Trump's proposal doesn't touch such deferrals, but stakeholders fear Congress will attempt to use 401(k) plans to offset tax cuts.

The Trump administration intends to leave retirement savings untouched as part of its new tax proposal, but some remain concerned employer-sponsored plans won’t survive the tax-reform process unscathed.

“We’re pleased with the framework that protects retirement accounts, but we remain concerned with congressional proposals floating out there that could still attack retirement accounts,” said Will Hansen, senior vice president of retirement policy at the ERISA Industry Committee, a nonprofit association for large plan sponsors.

The tax plan unveiled Wednesday outlined steep reductions in individual and corporate tax rates, and the elimination of the estate tax and alternative minimum tax.

Since defined-contribution plans represent one of the federal government’s largest tax expenditures, retirement industry stakeholders have feared savings incentives for plan participants may be amended to pay for proposed tax cuts.

But Gary Cohn, the director of the National Economic Council, said during a press conference Wednesday that tax provisions around retirement savings, as well as homeownership and charitable giving, “will be protected, but other tax benefits will be eliminated.”

Those being eliminated include many itemized deductions.

However, leaving retirement plans untouched may be easier said than done, observers said.

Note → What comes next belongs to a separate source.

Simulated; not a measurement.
{"formula": "NiRuPt2", "space_group": "I4/mmm", "property": "relaxed structure and formation energy", "method": {"name": "r²SCAN", "program": "dft", "known_error": "On magnetic metals in our tests, it missed measured formation enthalpies by 0.08 eV per atom and volumes by 2% on average. Its competing phases and elements may have used any of our builds. Put on one zero, their energies agreed within 0.13 meV per atom in nine of ten, but about one magnetic run in fifty ended in another state."}, "notes": ["A learned potential took the relaxation's first steps, and DFT finished it. No distortion of lower symmetry was looked for, except any that an order of spins or orbitals brings, so the crystal may be unstable against one.", "The values with spin–orbit coupling rest on a further run, with no atom moved and the spins started along c. All the others leave it out.", "The hull is built from a list of measured and predicted phases of these elements, in the same method. Most of those were relaxed by a learned potential and then loosely by DFT, which in a few left the potential's cell as it was.", "In our tests the cohesive energies of 22 transition metals missed by 0.4 eV per atom on average, and a compound carries its elements' errors in proportion.", "The states at the Fermi level are averaged over about 0.1 eV.", "The formation energy is relative to ferromagnetic fcc Ni, hcp Ru and fcc Pt.", "r²SCAN can give a metal moments that are too large, or that the real one lacks, and can choose the wrong order."], "structure": {"cell": {"a": 3.79, "c": 7.636}, "sites": [["Ni", "2a", 0, 0, 0], ["Ru", "2b", 0, 0, 0.5], ["Pt", "4d", 0, 0.5, 0.25]], "relaxed_in": "r²SCAN", "before_relaxation": {"source": "a calculated one from the Alexandria database", "space_group": "I4/mmm", "cell": {"a": 3.825, "c": 7.7}, "sites": [["Ni", "2a", 0, 0, 0], ["Ru", "2b", 0, 0, 0.5], ["Pt", "4d", 0, 0.5, 0.25]]}}, "values": {"formation_energy_eV_per_atom": -0.008, "energy_above_hull_meV_per_atom": 86, "cohesive_energy_eV_per_atom": 5.59, "band_gap_eV": 0.0, "states_at_fermi_level_per_eV_per_atom": 0.9, "unenhanced_sommerfeld_coefficient_mJ_per_K2_per_mol_of_atoms": 2.12, "density_g_per_cm3": 16.65, "volume_Å3_per_atom": 13.71, "magnetic_order": "antiferromagnetic", "kind_of_order_is_decided_in_this_method": true, "net_moment_μB_per_formula_unit": 0.0, "formation_energy_with_spin_orbit_eV_per_atom": -0.006, "band_gap_with_spin_orbit_eV": 0.0, "states_at_fermi_level_with_spin_orbit_per_eV_per_atom": 1.03, "dimensions_of_bonding": 3, "is_polar": false, "nearest_neighbours_Å": {"Ni–Ru": 2.68, "Pt–Pt": 2.68}, "neighbours": {"Ni": "4 Ru at 2.68 Å and 8 Pt at 2.69 Å [cuboctahedron]", "Ru": "4 Ni at 2.68 Å and 8 Pt at 2.69 Å [cuboctahedron]", "Pt": "4 Pt at 2.68 Å, 4 Ni at 2.69 Å and 4 Ru at 2.69 Å [cuboctahedron]"}, "shortest_distances_of_other_pairs_Å": {"Ni–Ni": 3.79, "Ru–Ru": 3.79}, "lowest_mixture_of_other_formulas": [{"formula": "NiPt2", "space_group": "I4/mmm", "share_of_atoms": 0.75, "formation_energy_eV_per_atom": -0.125, "structure_is_from": "Alexandria"}, {"formula": "Ru", "share_of_atoms": 0.25}], "energy_above_that_mixture_meV_per_atom": 86}, "notes_on_the_results": {"notes": ["Another structure of this formula, one built by analogy with a form of FeNiPt₂, in space group P4/mmm, lies 49 meV per atom above the crystal."]}, "run_times": {"relaxation_and_ground_state": ["The learned potential PET-OMat, first guess at the structure, which DFT may not use (4 atoms): 10 s on 4 vCPUs (AMD EPYC).", "r²SCAN single point, 7 runs: from 7 s (4 atoms, 144 k-points, spin-polarised) to 76 s (8 atoms, 300 k-points, spin-polarised, light settings) on 4 vCPUs (Intel Xeon), summing to 2.9 min.", "r²SCAN single point, 4 runs (spin-polarised): from 15 s (16 atoms, 150 k-points, light settings) to 2.0 min (8 atoms, 2,400 k-points) on 16 vCPUs (Intel Xeon), summing to 2.8 min.", "r²SCAN relaxation (4 atoms, 800 k-points, spin-polarised, 5 steps): 22 s on 4 vCPUs (Intel Xeon).", "r²SCAN relaxation, 3 runs (spin-polarised): from 19 s (4 atoms, 3,888 k-points, 5 steps) to 75 s (8 atoms, 2,400 k-points, 4 steps) on 16 vCPUs (Intel Xeon), summing to 2.0 min.", "r²SCAN single point, 2 runs (spin-polarised, light settings): 54 s (4 atoms, 600 k-points) and 69 s (8 atoms, 300 k-points) on 4 vCPUs (Intel Xeon).", "r²SCAN single point with band energies (8 atoms, 2,400 k-points, bands at 614 k-points, spin-polarised): 75 s on 16 vCPUs (Intel Xeon).", "r²SCAN single point with density of states (8 atoms, 192 k-points, 1,536-point k-mesh for the density of states, spin-polarised): 33 s on 16 vCPUs (Intel Xeon).", "r²SCAN+SOC single point with density of states (8 atoms, 192 k-points, 1,536-point k-mesh for the density of states): 1.9 min on 16 vCPUs (Intel Xeon).", "Together these used 2.6 vCPU-hours."]}}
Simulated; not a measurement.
{"formula": "BaAl4S7", "space_group": "Pmn2_1", "property": "point defect", "of": {"defect": "Cl on S's site", "site": ["S", "2a", 0, 0.856, 0.5152]}, "method": {"name": "r²SCAN supercell at one k-point, searched from several starting structures in PBEsol, corrected for its size, and set against HSE06's band edges", "program": "VASP 6.6.1, with our DFT code for the band edges and the permittivity, and pydefect 0.10.1 for the correction", "known_error": "Twenty donors' levels were 0.15 eV from measured ones on average, but the seven deeper than 0.1 eV were 0.4 off and the worst 1.4; formation energies were 0.5 eV off for Schottky and Frenkel pairs, nearly all in halides, and a like calculation of neutral oxygen vacancies was 0.8 eV off."}, "notes": ["The remaining notes are on the crystal's structure and ground state.", "The gap in r²SCAN is typically 20 to 30% too narrow, by our tests."], "caution": "Some of these results are doubtful; see the notes after them.", "values": {"host_band_gap_eV": 4.15, "stable_charges": [1, -1], "further_charges_may_be_stable": true, "transition_levels": [{"charges": "+1/-1", "above_valence_band_eV": 3.57, "below_conduction_band_eV": 0.59}], "formation_energy_with_fermi_level_at_valence_band_top_eV": {"+1": -1.88, "0": 1.7, "-1": 5.25}, "formation_energy_with_fermi_level_in_mid_gap_eV": 0.19, "growth_for_these_energies": {"favours_the_defect": "most", "chemical_potentials_from_elements_at_0_K_eV": {"Cl": -2.49, "S": -2.07}, "in_equilibrium_with": ["elemental Al", "solid Al₂S₃ from the Materials Project", "solid BaCl₂ from the Materials Project"]}, "capture_of_a_carrier": {"charge_before": -1, "captures": "hole", "zero_phonon_line_eV": 3.55, "relaxation_energy_eV": 1.53, "mean_phonon_energy_meV": null, "huang_rhys_factor": null, "classical_barrier_to_nonradiative_capture_eV": null, "emission_peak_if_radiative_eV": 2.02, "emission_width_at_300_K_eV": 0.71}}, "structure": {"cell": {"a": 14.908, "b": 6.253, "c": 5.924}, "sites": [["Ba", "2a", 0, 0.1566, 0], ["Al", "4b", 0.1194, 0.6711, 0.4009], ["Al", "4b", 0.2479, 0.1848, 0.4179], ["S", "2a", 0, 0.856, 0.5152], ["S", "4b", 0.1168, 0.3283, 0.5058], ["S", "4b", 0.1193, 0.6939, 0.0232], ["S", "4b", 0.2511, 0.1672, 0.0286]], "relaxed_in": "r²SCAN", "starting_structure": "a measured one from the Crystallography Open Database"}, "ground_state": {"method": "r²SCAN", "program": "our DFT code", "energy_above_hull_meV_per_atom": 0, "magnetic_order": "none"}, "notes_on_the_results": {"notes": ["Charges from +1 to −1 were calculated, in a supercell of 96 atoms whose images lie 12.5 Å apart. There, at one mean-value k-point, away from Γ, VASP relaxed twelve defect structures with PBEsol, and then, with r²SCAN, the best at each charge that the defect held. A relaxation stops, often at its first step in the second functional, once it is predicted to gain under 4 meV more in the first or 8 meV in the second, and that gain is counted. One that runs out of steps may have up to 50 meV left. The size correction (after Kumagai and Oba) uses a static permittivity of 11.4 to 14.5 by axis. Of three sites it is on the one that is lowest at a charge of +1, by 0.20 and 0.80 eV in PBEsol. Its other charges were started only there, and on another site its levels may differ. Of the four sites that S has, only three were calculated.", "Aligned by the mean electrostatic potential, HSE06's valence-band top lies 0.46 eV below r²SCAN's, and its conduction-band bottom 0.11 eV above r²SCAN's, whose gap is 3.58 eV with the supercell's settings. Unless it is said below, a deep level stays put while those edges move, so its depth changes by that edge's shift.", "The level (+1/−1) takes more than one electron at once, but there the charge 0 lies 0.02 eV higher, so near that a negative U isn't shown.", "At a charge of +1, it has 2 Al at 2.31 Å, where S had 2 Al at 2.23 Å. At a charge of −1, it has 2 Al at 2.43 to 2.57 Å and 1 Ba at 3.10 Å, where S had 2 Al at 2.23 Å, and lies 0.7 Å off the site.", "At a charge of −1 the defect can capture a hole from the valence-band top, which frees 3.55 eV. The atoms then rearrange, by 11.9 amu^½ Å in mass-weighted distance, and give 1.53 eV to phonons, so the emission peaks at 2.02 eV. Of that relaxation, 0.20 eV is the correction for the cell's size, mostly for the ions' polarisation beyond it. The motion and its forces are only those within the cell. An atom moves by 1.5 Å or more, so that distance is too long if a like site lies nearer. By the forces that set off that motion, the phonons' mean energy is 36 meV, and so the Huang–Rhys factor is 43. That makes the band 0.55 eV wide at half its height in the cold, and 0.71 eV at 300 K. The two states' parabolas cross 0.66 eV up, which is the classical barrier to capture without light. Any error in HSE06's gap passes into these energies. This capture is at the level (0/−1), 3.55 eV above the valence-band top and 0.60 eV below the conduction-band bottom. That isn't among the levels above, since the state at a charge of 0 misses being stable by 0.02 eV where it comes nearest. In that state, with one unpaired electron and 57% of the atoms' spin on one Al and one S, it has 1 Al at 2.17 Å, where S had 2 Al at 2.23 Å (of which 1 Al is now 3.41 Å away), and one Al atom has moved 1.1 Å away from the defect's site. One pair of parabolas doesn't describe so long a move, so the phonons' energy, the Huang–Rhys factor and the barrier can't be trusted. The hole is taken from its band's edge, though by this method it first traps itself in this crystal, by 0.49 eV, which would lower the zero-phonon line by as much. In our tests in GaN, this method's emission peaks were 0.15 to 0.9 eV too low.", "Cl₂ is taken as no richer than at 1000 K and 1 bar, and all else is at 0 K. With the Fermi level less than 1.88 eV above the valence-band top its energy is below zero, so it would form until it had pushed the Fermi level back.", "Only the nearest neighbours are listed, so longer bonds may be left out. HSE06 often makes so wide a gap too narrow, by a few tenths of an eV or, in the widest, by over 2 eV, so levels may lie further from one edge or both than is given, and one just inside the true gap may be missed. The edges' error also passes into the formation energies of charged states, and of those with a shallow or localised carrier."]}, "run_times": {"this_property": ["Our DFT code, r²SCAN single point (24 atoms, 18 k-points): 18 s on 4 vCPUs (AMD EPYC).", "Our DFT code, HSE06 single point with band energies (24 atoms, 12 k-points, bands at 3 k-points): 92 s on 16 vCPUs (AMD EPYC).", "Our DFT code, r²SCAN single point with band energies (24 atoms, 36 k-points, bands at 4 k-points): 26 s on 4 vCPUs (AMD EPYC).", "Our DFT code, r²SCAN DFPT Γ-point phonons, permittivity and Born charges with their ground state (24 atoms, 18 k-points, further k-points of its own for the field's response): 72 s on 16 vCPUs (AMD EPYC).", "Our DFT code, r²SCAN DFPT Γ-point phonons with their ground state (24 atoms, 72 k-points): 2.1 min on 16 vCPUs (AMD EPYC).", "pydefect, finite-size charge corrections, 15 runs: 3 to 6 s each on 4 vCPUs (AMD EPYC), summing to 50 s.", "Its runs, timed or not, include those on the perfect crystal, and any on an element, but not those behind its hull of competing phases."]}}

“If you’re going to make big tax cuts revenue-neutral, you’d have to make some very bold steps,” said Michael Hadley, partner at Davis & Harman, a lobbying firm for financial services organizations.

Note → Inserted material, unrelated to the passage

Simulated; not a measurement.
{"formula": "Sc2TeSe", "space_group": "R3m", "property": "phonon-limited electrical resistivity", "method": {"name": "An attempt at harmonic phonons and their coupling to the electrons by linear response in r²SCAN, without spin–orbit coupling, and then at the Boltzmann equation, whose result our own script scales to the converged plasma energy", "program": "dft"}, "notes": ["Te and Se are ordered here on sites with like surroundings, over which a real sample may mix them at random. The resistivity is the ordered model's. Scattering by disorder is left out, and can far outweigh the phonons', so the disordered alloy's may be many times higher.", "The DFT code relaxed the crystal again in r²SCAN, where its volume is the same. Linear response gave its harmonic phonons and their coupling to the electrons, on a mesh that stands for a supercell 11 Å wide. The electrons' smearing of 0.4 eV, with which the phonons were calculated, can hide a weak charge-density wave. For the sums over the Fermi surface, the phonons and their coupling were interpolated onto a much denser mesh."], "caution": "Some of these results are doubtful; see the notes after them.", "structure": {"cell": {"a": 3.899, "c": 20.664}, "sites": [["Sc", "3a", 0, 0, 0], ["Sc", "3a", 0, 0, 0.1879], ["Te", "3a", 0, 0, 0.4258], ["Se", "3a", 0, 0, 0.5966]], "relaxed_in": "r²SCAN", "starting_structure": "a calculated one from the Alexandria database"}, "values": {"resistivity_300K_microohm_cm": null}, "ground_state": {"method": "r²SCAN", "program": "dft", "energy_above_hull_meV_per_atom": 43, "magnetic_order": "none"}, "notes_on_the_results": {"notes": ["No value is given. It is a semimetal or a poor metal, with a plasma energy of 0.8 eV in r²SCAN, whose few carriers depend too much on the functional and the mesh.", "The run's numbers follow all the same. They may be far off.", "By the Boltzmann equation, phonons give a perfect crystal 88.8 μΩ cm at 300 K, as the inverse of its mean conductivity. It is 72.5 in the plane of a and b, and 162 along c.", "Carriers, in r²SCAN: a plasma energy of 0.83 eV, 0.09 states per eV per atom at the Fermi level, and a root mean square speed of 0.26 × 10⁶ m/s. The plasma energy is a root mean square over directions. It is 0.923 in the plane of a and b, and 0.619 along c. The density of states is averaged over much less than 0.1 eV, and a mean over that range differs from it.", "Scattering: λ = 0.06, and λ_tr = 0.06 with each collision counted by how much it turns the current. Half of λ_tr comes from phonons under 22.6 meV. The lifetime, by Drude's formula, is 79.1 fs.", "In μΩ cm, the resistivity is 1207 λ_tr over the square of the plasma energy in eV, times 0.95 for how fully 300 K excites the phonons, and times 0.93 for the rest: the current favours the states that scatter least, and the bands change within kT of the Fermi level. With only the temperature and the phonons' excitation changed, as in Ziman's formula, it rises by 0.369% per K at 300 K, and falls to 12.5 μΩ cm at 77 K, where that formula errs high. Half of the resistivity at 77 K comes from phonons under 14.9 meV.", "The mean free path, weighted by the current, is 24.8 nm. A square wire 8 nm wide along the best of three directions at right angles would have 198 μΩ cm, if its walls scatter every electron diffusely. Wires in other directions may differ: in our two tests on cubic metals, they gave up to 7% more in NiAl, and about twice as much in ReO₃.", "By Drude's formula, the resistivity is scaled from the plasma energy on the Fermi surface's mesh to the converged one. The mean free path isn't scaled, and its change with the mesh isn't given. With an eighth of the points on the mesh for the Fermi surface, the resistivity comes out 2% lower, and changes by up to 2% along single directions, and the wire's differs by 1%. The full mesh's density of states is within 3% of the converged one. The phonons' own mesh wasn't refined. At q = (0, 0, 1.5) and q = (0.5, 0, 0.5) in the reciprocal axes of the cell that is given, where a distortion would double the primitive cell, the phonons are merely interpolated, so an instability there could be missed.", "The remaining notes are on the crystal's structure and ground state.", "The crystal lies 43 meV per atom above another structure of this formula, one built by analogy with a form of Sc₂CTe, in space group P6_3/mmc.", "The ground state's bands, in r²SCAN, touch or overlap only slightly, and that functional can close a real gap."], "on_the_method": {"known_error": "In our tests it gave 0.35 to 1.6 times the measured resistivities of 37 compounds, and typically 0.85 times. Those runs had passed the checks that this one failed."}}, "run_times": {"this_property": ["r²SCAN single point (4 atoms, 108 k-points): 6 s on 4 vCPUs (AMD EPYC).", "r²SCAN relaxation (4 atoms, 500 k-points, 2 steps): 11 s on 4 vCPUs (AMD EPYC).", "r²SCAN relaxation (4 atoms, 2,916 k-points, 2 steps): 14 s on 16 vCPUs (AMD EPYC).", "r²SCAN DFPT electron–phonon coupling with its ground state, Boltzmann resistivity and Eliashberg equations (4 atoms, 432 k-points, 16-point q-mesh, 8,192-point fine k- and q-mesh): 11 min on 16 vCPUs (AMD EPYC).", "Together these used 3.1 vCPU-hours."]}}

“There are lots of options available to use the retirement savings system as a piggy bank, unfortunately,” he said.

According to estimates from the Joint Committee on Taxation published in January, defined-contribution plans will cost the federal government nearly $584 billion in lost tax revenue over 2016-20.

The House Ways and Means Committee will rely on figures from the Joint Committee on Taxation to determine where it can generate revenue for tax cuts, Mr. Hansen said.

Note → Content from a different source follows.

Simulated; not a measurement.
{"formula": "K2AgAsO4", "space_group": "I-4", "property": "relaxed structure and formation energy", "method": {"name": "r²SCAN", "program": "dft", "known_error": "On oxides and halides in our tests, it missed measured formation enthalpies by 0.07 eV per atom and volumes by 1% on average. Its competing phases and elements may have used any of our builds. Put on one zero, their energies agreed within 0.13 meV per atom in nine of ten, but about one magnetic run in fifty ended in another state."}, "notes": ["A learned potential took the relaxation's first steps, and DFT finished it. No distortion of lower symmetry was looked for, except any that an order of spins or orbitals brings, so the crystal may be unstable against one.", "The hull is built from a list of measured and predicted phases of these elements, in the same method. Most of those were relaxed by a learned potential and then loosely by DFT, which in a few left the potential's cell as it was.", "In our tests the cohesive energies of 22 transition metals missed by 0.4 eV per atom on average, and a compound carries its elements' errors in proportion.", "A label such as K1 counts that element's sites, in the structure's order.", "The formation energy is relative to bcc K, fcc Ag, black As (not its usual form) and O₂ molecules.", "Our list of phases has no other structure of this formula, so none was compared.", "r²SCAN puts Cu's and Ag's filled d levels too high, so such a compound's gap is typically 0.8 to 1.5 eV too narrow, and can close."], "values": {"formation_energy_eV_per_atom": -1.491, "energy_above_hull_meV_per_atom": 23, "cohesive_energy_eV_per_atom": 3.84, "band_gap_eV": 2.09, "gap_is_direct": false, "least_direct_gap_eV": 2.28, "density_g_per_cm3": 4.01, "volume_Å3_per_atom": 16.83, "magnetic_order": "none", "dimensions_of_bonding": 3, "is_polar": false, "nearest_neighbours_Å": {"As–O": 1.7, "Ag–O": 2.32, "K–O": 2.6}, "neighbours": {"K1": "4 O at 2.60 Å [KO₄, with angles of 95 and 144°; 4 more O at 3.49 Å]", "K2": "8 O (4 at 2.91 and 4 at 3.14 Å) [distorted KO₈ triangular dodecahedron]", "Ag": "4 O at 2.32 Å [AgO₄, with angles of 97 and 140°]", "As": "4 O at 1.70 Å [AsO₄ tetrahedron]", "O": "1 As at 1.70 Å, 1 Ag at 2.32 Å and 3 K (1 at 2.60, 1 at 2.91 and 1 at 3.14 Å)"}, "shortest_distances_of_other_pairs_Å": {"K–Ag": 3.51, "K–As": 3.51, "K–K": 3.56}, "lowest_mixture_of_other_formulas": [{"formula": "K4As2O7", "space_group": "C2/c", "share_of_atoms": 0.812, "formation_energy_eV_per_atom": -1.829, "structure_is_by_analogy": true}, {"formula": "Ag2O", "space_group": "Pn-3m", "share_of_atoms": 0.188, "formation_energy_eV_per_atom": -0.148, "structure_is_from": "the Materials Project"}], "energy_above_that_mixture_meV_per_atom": 23}, "structure": {"cell": {"a": 6.193, "c": 7.022}, "sites": [["K", "2a", 0, 0, 0], ["K", "2c", 0, 0.5, 0.25], ["Ag", "2b", 0, 0, 0.5], ["As", "2d", 0, 0.5, 0.75], ["O", "8g", 0.1414, 0.3232, 0.6129]], "relaxed_in": "r²SCAN", "before_relaxation": {"source": "a calculated one from the Alexandria database", "space_group": "I-4", "cell": {"a": 6.282, "c": 7.231}, "sites": [["K", "2a", 0, 0, 0], ["K", "2c", 0, 0.5, 0.25], ["Ag", "2b", 0, 0, 0.5], ["As", "2d", 0, 0.5, 0.75], ["O", "8g", 0.1424, 0.3227, 0.6137]]}}, "notes_on_the_results": {"notes": ["Through its 4 O, Ag shares corners with 4 As. Through its 4 O, As shares corners with 4 Ag. That count leaves out K.", "No moments survive from a start with parallel spins.", "The band gap is indirect, from the zone-boundary point k = (0, 0, 1) to Γ. The least direct gap lies at Γ. Here k is in the reciprocal axes of the conventional cell."]}, "run_times": {"relaxation_and_ground_state": ["The learned potential PET-MAD, first guess at the structure, which DFT may not use (8 atoms): 13 s on 4 vCPUs (AMD EPYC).", "r²SCAN single point, 2 runs (8 atoms): 8 s (288 k-points) and 11 s (4×4×4 k-mesh, spin-polarised) on 4 vCPUs (Intel Xeon).", "r²SCAN relaxation (8 atoms, 4×4×4 k-mesh, 5 steps): 9 s on 4 vCPUs (Intel Xeon).", "r²SCAN single point with band energies, 2 runs (8 atoms, 4×4×4 k-mesh): 5 s (bands at 6 k-points) and 26 s (bands at 73 k-points) on 4 vCPUs (Intel Xeon).", "Together these used 4.8 vCPU-minutes."]}}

Of course, this supposed “lost” revenue only appears lost due to a budgeting gimmick, observers said. The government eventually recoups tax revenue from these pre-tax deferrals decades in the future when individuals retire, but the revenue falls outside the 10-year budget window Congress uses for tax scoring.

Mandating some level of Roth contributions in place of pre-tax contributions by participants is one of the primary ways Congress is considering altering the current tax structure of DC plans, observers said. That would put more of the tax revenue within that 10-year tax window.

“That, in and of itself, would raise hundreds of billions of dollars,” Mr. Hansen said. He’s heard discussions on Capitol Hill ranging from mandating 100% Roth contributions, 50% pretax and 50% Roth, and the first $2,500 or so of contributions being pre-tax with the remainder as Roth.

However, Congress also could try freezing annual contribution limits for 10 years, rather than providing a cost-of-living adjustment, which would effectively cut the contribution limit over time. Annual 401(k) contribution limits are currently $18,000, with a catch-up contribution of $6,000 for participants ages 50 and over.

“Given the fluidity of these conversations, we’re not taking anything for granted,” said Brian Graff, executive director of the National Association of Plan Advisors and CEO of the American Retirement Association. “This show is far from over.”

A tax plan released a few years ago by then-Ways and Means Committee chair David Camp, a Michigan Republican, would have frozen limits for a decade and called for mandatory Roth contributions above a certain contribution threshold.

While the Camp draft isn’t necessarily the operative one for Republicans at this point, and received a lot of criticism at the time it was proposed, “there are a lot of ideas in the Camp draft that can be pulled off the shelf” to help pay for tax cuts, Mr. Hadley said.